If you follow along in my Weekly Menus you’ll notice we often follow some sort of Beachbody Meal Plan depending on what workout program we are currently doing. Right now we’re following the 80 Day Obsession Meal Plan.
We’ve tried some new healthy recipes and for the most part my son eats what we eat. Here are some of the ways I get my kid to eat healthy food we eat.
You eat what we eat or you don’t eat at all. I’m sure you’ve heard this before but you’re not a short order cook. There is no need to make multiple meals to cater to your children. Make what you’re serving the only option. Especially if it’s something you know they like. I hear, “I’m not eating that” even when it’s food I know my child has eaten and enjoyed. I don’t argue about it, just serve the food.
The other day he told me that if he doesn’t eat he will die. I agreed with him and said that’s why he should eat what I’m serving 🙂 Eventually he eats the food I’ve prepared. Sometimes he even asks for seconds. That’s when I give my best – I told you so mom look.
When my son asks what we’re having for dinner I like to tell him the most basic way possible. For example, when we have Pot Roast I tell him we’re having meat, potatoes and carrots. He’s familiar with those things. When you tell your kid something they’re not familiar with you instantly get pushback.

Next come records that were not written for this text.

Calculated properties

- near-interface oxygen vacancy in a-SiO2/a-InGaZnO4, structural model 2, distance to interface 1 = 0.5 Å, in a-InGaZnO4, nearest neighbors 1 × In, 1 × Si, 1 × Zn: TASK (remark: one site in one model; a metastable level in HSE06; the glass itself may hold the carrier; includes a wider rearrangement of the stack; not converged with the cell's size; the same calculation in HSE06 missed its lab check) E_t − E_v (+1/0), a-InGaZnO4 1.70 eV
- V_O in a-In-Ga-O (In:Ga = 1:5), 180-atom supercell, sample 1, E_F at the CBM, referenced to ½O2: r2SCAN (remark: a learned potential made the glass; not checked against measurements) E_form (q = +2, most stable site) 2.62 eV, E_form (q = 0, most stable site) 3.09 eV
- HF2⁻-induced splitting of Si(OH)3-OSi(OH)3 (SiO2 model cluster) at its Si–O bond under aqueous conditions, 3 additional explicit water molecules, 1 M etchant, associative pathway, not the lowest path found: ωB97M-V/SMD//B3LYP-D4 (remark: this method missed its lab check) ΔG‡ at 25 °C (maximum rise in G from the reactants or any prior minimum) 46.9 kJ/mol
- gas-phase dissociative electron attachment e⁻ + Zr(MeCp)Me(OMe) → Zr(MeCp)(OMe) + CH3⁻: PBE0-D3(BJ)//ωB97X-D3(BJ) (remark: not checked against measurements) thermochemical threshold at 0 K 2.98 eV
- bare a-InGaZnO4 surface, C atom (in C4H10Al; bonded to 2 H, C and Al; C-C 1.53 Å, C-Al 1.97 Å) of reacted AlEt3 (split into C4H10Al (on O) and C2H5 (on Ga)), at a coverage of 0.86/nm²: r2SCAN+rVV10 (remark: one small patch, and a learned potential made the glass; other products may be lower) bond length d(C-H) 1.10 Å, perpendicular height above the outermost heavy atom of the adsorbate-free substrate 1.1 Å
- amorphous In-Ga oxide (In:Ga = 1:2), Ga atom (bonded to 5 O; to 6 O without the defect; 2.21 Å from the defect) at an O vacancy holding two H (charge +2; as one H on metal and a hydroxyl; the missing O was bonded to 4 Ga; nearest metals Ga at 1.8 Å, Ga at 2.0 Å, Ga at 2.2 Å, Ga at 2.2 Å and Ga at 3.3 Å): LAK on r2SCAN geometries (remark: such values missed their lab check; a learned potential made the glass) ⁷¹Ga NMR quadrupolar coupling parameter C_Q 19.7 MHz
- amorphous In-Ga-Zn-O (In:Ga:Zn = 2:1:2), nearest metal to an H on metal at interstitial H (charge -1): HSE06 on r2SCAN geometries (remark: such values missed their lab check, which had only other elements; a learned potential made the glass; some sites aren't minima in HSE06; some sites include a lasting rearrangement of the glass; most sites probably have a lower form) absolute value of C_Q(¹¹⁵In), averaged over 4 In-occupied sites 208 MHz, smallest ¹¹⁵In NMR quadrupolar coupling magnitude C_Q among 4 sites where the atom in question is indium 124 MHz, max abs(C_Q) for ¹¹⁵In over 4 sites where that atom is In 350 MHz, 1σ spread in the magnitude of C_Q(¹¹⁵In) across 4 In sites 99 MHz
- In-Ga-O in the amorphous phase (In:Ga at. ratio 1:1), In atom (neighbours O at 2.11, 2.17, 2.20, 2.22, 2.22 and 2.22 Å; nearest metal Ga at 3.02 Å; 5.08 Å from the defect) at an O vacancy (charge +1; the missing O was bonded to 1 In and 2 Ga; nearest metals Ga at 1.8 Å, Ga at 1.9 Å, In at 2.3 Å, In at 3.5 Å and Ga at 3.6 Å): LAK on r2SCAN geometries (remark: not checked against measurements; a learned potential made the glass; the isotropic part lacks core polarization; this form is never the stable one in HSE06) ¹¹⁵In isotropic hyperfine coupling constant 43.9 MHz, principal value of A(¹¹⁵In) with the smallest magnitude 41.7 MHz, middle eigenvalue of the In-115 hyperfine matrix (ordered by magnitude) 41.8 MHz, largest-magnitude principal value of the ¹¹⁵In hyperfine tensor 48.3 MHz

{"formula": "In₂GeTe", "sg": "I4̄2d, no. 122", "xc": "the RPA on a second structure type (on r2SCAN's orbitals)", "relative energy of the α-NaFeO2-type form by the RPA [meV per atom]": 137, "absolute RPA energy difference from the α-NaFeO2-type form [meV per atom]": 137}
{"formula": "chalcopyrite MgSnP₂", "xc": "the RPA on a second structure type (on r2SCAN's orbitals)", "relative energy of the α-NaFeO2-type form by the RPA [meV per atom]": 187, "absolute RPA energy difference from the α-NaFeO2-type form [meV per atom]": 187}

DFT results

Formula, Symmetry, System, Method, Remark, Result
2H-WSe2, -, erbium-on-tungsten substitution (Er_W), G0W0 from r2SCAN + r2SCAN+rVV10 relaxation energies, a charge may not be stable; not converged with the cell's size; not checked against measurements; 4f levels left out, (2-/3-) thermodynamic transition level above the valence band edge 1.45 eV
intermetallic IrAl, No. 221, -, RPBE on rescaled r2SCAN geometries, not checked against measurements, bulk Sharvin conductance per unit area in the [10-1] direction at room temperature 0.321 ×10¹⁵ S/m²
the gas-phase reaction GeF4(py) → GeF4 + pyridine, -, py: pyridine, ωB97M-V//PBE0-D3(BJ), not checked against measurements, ΔH_diss(298 K) of the bond 77.1 kJ mol⁻¹; reaction Gibbs free energy at 298 K and 1 bar 34 kJ mol⁻¹; reaction Gibbs free energy at 500 K and 1 bar 3 kJ mol⁻¹; reaction Gibbs free energy at 700 K and 1 bar -28 kJ mol⁻¹
"Bi-substituted 4H-SiC (P63mc, 6.25% of C atoms replaced, dopant density 3.0×10²¹ cm⁻³)", -, "periodic array of neutral dopants, site beside 4 Si (hexagonal), at the undoped r2SCAN lattice, site symmetry 3m, no spin-orbit coupling", HSE06 on r2SCAN geometries, not checked against measurements, computed band gap of the pristine host 3.137 eV
first saddle point on the reaction path for Ge–O bond rupture by HF in water-solvated GeH2(SiH3)-OH (cluster model for SiGe), -, "3 further explicit waters, etchant at 1 mol/L, associative path; at this point: Ge-F forms and 4 H transfers", ωB97M-V/SMD//B3LYP-D4, -, Wiberg bond order between the central Ge and the leaving O 0.52; intrinsic atomic orbital partial charge on the central germanium atom 0.66 e; IAO charge on the leaving O -0.88 e; Wiberg bond index (WBI) for the incipient Ge–F bond 0.25
rhombohedral YOF, No. 166, molybdenum-on-yttrium substitution (Mo_Y), HSE06, less sure for a partly filled d or f shell; the host's gap may be too narrow, (3+/2+) thermodynamic transition level above the valence band edge 1.97 eV; (3+/2+) thermodynamic transition level below the conduction band edge 4.66 eV; (2+/+) thermodynamic transition level above the valence band edge 2.66 eV; (2+/+) thermodynamic transition level below the conduction band edge 3.97 eV; (+/0) thermodynamic transition level above the valence band edge 4.41 eV; (+/0) thermodynamic transition level below the conduction band edge 2.22 eV
gas-phase reaction B(OEt)3 → B(OH)(OEt)2 + C2H4, -, -, ωB97M-V//PBE0-D3(BJ), not checked against measurements, one-step enthalpy of the transition state relative to the reactants at 298 K 272.5 kJ mol⁻¹; one-step Gibbs energy of the transition state relative to the reactants at 298 K and 1 bar 268 kJ mol⁻¹; one-step Gibbs energy of the transition state relative to the reactants at 500 K and 1 bar 266 kJ mol⁻¹; one-step Gibbs energy of the transition state relative to the reactants at 700 K and 1 bar 263 kJ mol⁻¹
H2* → 2 H* on H-precovered Mo(110) (8.0 H/nm²), -, 1.12 nm² cell, harmonic transition-state theory on optB88-vdW//rev-vdW-DF2, the same calculation in rev-vdW-DF2 missed its lab check on clean surfaces' barriers; it may split as it lands, log10 of the forward rate coefficient in s⁻¹ at 200 °C 12.9; log10 of the forward rate coefficient in s⁻¹ at 300 °C 12.9; log10 of the forward rate coefficient in s⁻¹ at 400 °C 13.0
(-111)-oriented monoclinic ZrO2 after surface hydroxylation (4.5 × 10¹⁴ OH/cm² in bridging sites), -, "surface Zr atom (bonded to 6 O, and to O of the adsorbate; 1.8 Å below the adsorbate-free surface's top heavy atom) beside reacted H2O2 (split into HO2 (on Zr) and H (on O)), coverage 0.75 per nm²", r2SCAN ΔSCF on r2SCAN+rVV10 geometries, "its lab check passed, but had no case like this; other products may be lower; less sure for a transition metal in a compound", "XPS chemical shift of Zr 3d5/2 from the substrate component -0.01 eV; Zr 3d5/2 XPS shift due to initial-state effects, measured from the substrate's own peak -0.08 eV; Zr 3d5/2 XPS shift due to final-state effects, measured from the substrate's own peak 0.07 eV"
Cu(111) (clean surface), -, "inhibitor layer of butanoic acid (bound by nPrCOOH → C4H7O2* + ½ H2), 1.48 nm² cell, 0.7 molecules per nm²", r2SCAN+rVV10, -, average O-Cu distance in the surface bonds 1.96 Å; mean Bader (QTAIM) charge of a molecule's largest adsorbed fragment -0.66 e; Δμ per cell vs. the uninhibited surface (positive for positive end outward) 0.33 e Å
(0001) surface of β-Si3N4 with NH2 and NH coverages of 6.0 and 6.0 nm⁻², -, "surface N atom (bonded to 2 H and Si, and to Hf of the adsorbate; 0.1 Å above the adsorbate-free surface's top heavy atom) beside the adsorbed product of the step Hf-N-H* + AlMe3 → Hf-N-AlMe2* + CH4 (earlier: HfCl4 binds at N-H and loses Cl as HCl, then NH3 replaces the grafted group's Cl with NH2, releasing HCl (three times)), coverage 0.67 per nm²", r2SCAN ΔSCF on r2SCAN+rVV10 geometries, "its lab check passed, but had no case like this; the product may have lower forms", "binding energy Eb of the nitrogen 1s level with respect to the vacuum level of the surface without adsorbates (calibrated to one measured line) 402.52 eV; XPS chemical shift of N 1s from the substrate component 2.10 eV; N 1s XPS shift due to initial-state effects, measured from the substrate's own peak 1.39 eV; N 1s XPS shift due to final-state effects, measured from the substrate's own peak 0.71 eV"
"c-CeO2(110) (fluorite, Fm-3m, free-standing slab, 9 cation layers)", -, bare, r2SCAN+rVV10, not checked against measurements; the k-mesh can miss a band edge, ionisation energy I (mean of top and bottom faces) 5.09 eV; mean electron affinity of the two faces 3.32 eV; computed electronic band gap (counting any surface states) 1.77 eV
rutile SnO2, No. 136, "magnesium-on-tin substitution (Mg_Sn), charge -1, spin 1/2, about Cs symmetry, nucleus: Sn with 6 O at 2.01 to 2.14 Å, 2.14 Å from the atom with the most spin", HSE06, -, Voronoi spin population of the atom -0.006 electrons; integrated s spin density inside the atomic PAW sphere -0.003 electrons; net p-electron spin within the atom's projector augmented-wave sphere -0.007 electrons; d contribution to the site's PAW-sphere spin magnetisation -0.002 electrons; f-projected spin magnetization within the atom's PAW sphere 0.001 electrons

Keep it simple and let them know what’s for dinner by telling them things they are familiar with.
This works especially well if there is something you know your child likes. If your child likes grilled cheese for example but you’re serving quesadillas you can tell them that what you are having is just like grilled cheese.
Separate Out Food
I’ve always heard that children don’t like their food mixed together. When we’re having soup or a casserole I separate out all the different elements. For example, Shrimp Stir Fry is served as shrimp, veggies and brown rice. Each food is grouped together instead of mixed together.
I will also pick out the items I know my son won’t eat, like onions and cooked tomatoes. Gumbo becomes sausage, bell pepper and rice.
My son has tried and doesn’t like lettuce. If we’re having a salad with our meal I will just serve him the tomatoes and cucumbers I know he does like and will eat.
Make small adjustments to what you’re serving to get your child to eat it. The other day I made Sweet Potato Chicken Wraps from the Fixate Cookbook. The recipe called for mashing the sweet potatoes and mixing them with chicken and wrapping it all up in a collard green leaf. I wasn’t even sure I would like it. To make sure my son would eat it I left the sweet potatoes on the side and wrapped the chicken up in a tortilla for him.
I do the same when my husband & I are lowering our carb intake and having Turkey Taco Lettuce Wraps. I make lettuce wraps for us and use regular taco shells for my son.
If there are foods I know he likes but not cooked, like tomatoes and carrots, I will simply set some aside for him and serve them uncooked. Again, the rule in our house is you have to at least try a bite.
Top It Off
I’ve found that ketchup & cheese make almost any meal edible for a child. My son loves broccoli- with shredded cheese on top that is. Any meat (chicken, beef, fish) we are eating goes down a lot easier with ketchup. I usually present the meal like we are eating it and if there is any pushback I’ll offer to top things off with cheese or ketchup.
We use reverse psychology at the dinner table a lot. We like to tell our son that we don’t want him to eat all his vegetables or meat because it will make him grow and then we will have to buy him all new clothes and shoes. You’d be surprised how often he will actually play along, even as he’s gotten older, and say look I’m eating the asparagus. To which we reply, “Oh, No! Now you’re going to get big and strong!” Weird, but it works.
I would love to tell you these ideas work every time, but they don’t always. There have been a couple of occasions where I know my child is not going to eat what I’ve made. In those cases we make him at least try a bite. If it doesn’t go over well there’s the option of a sandwich or Spaghetti-O’s.
How do you get kids to eat healthy in your house?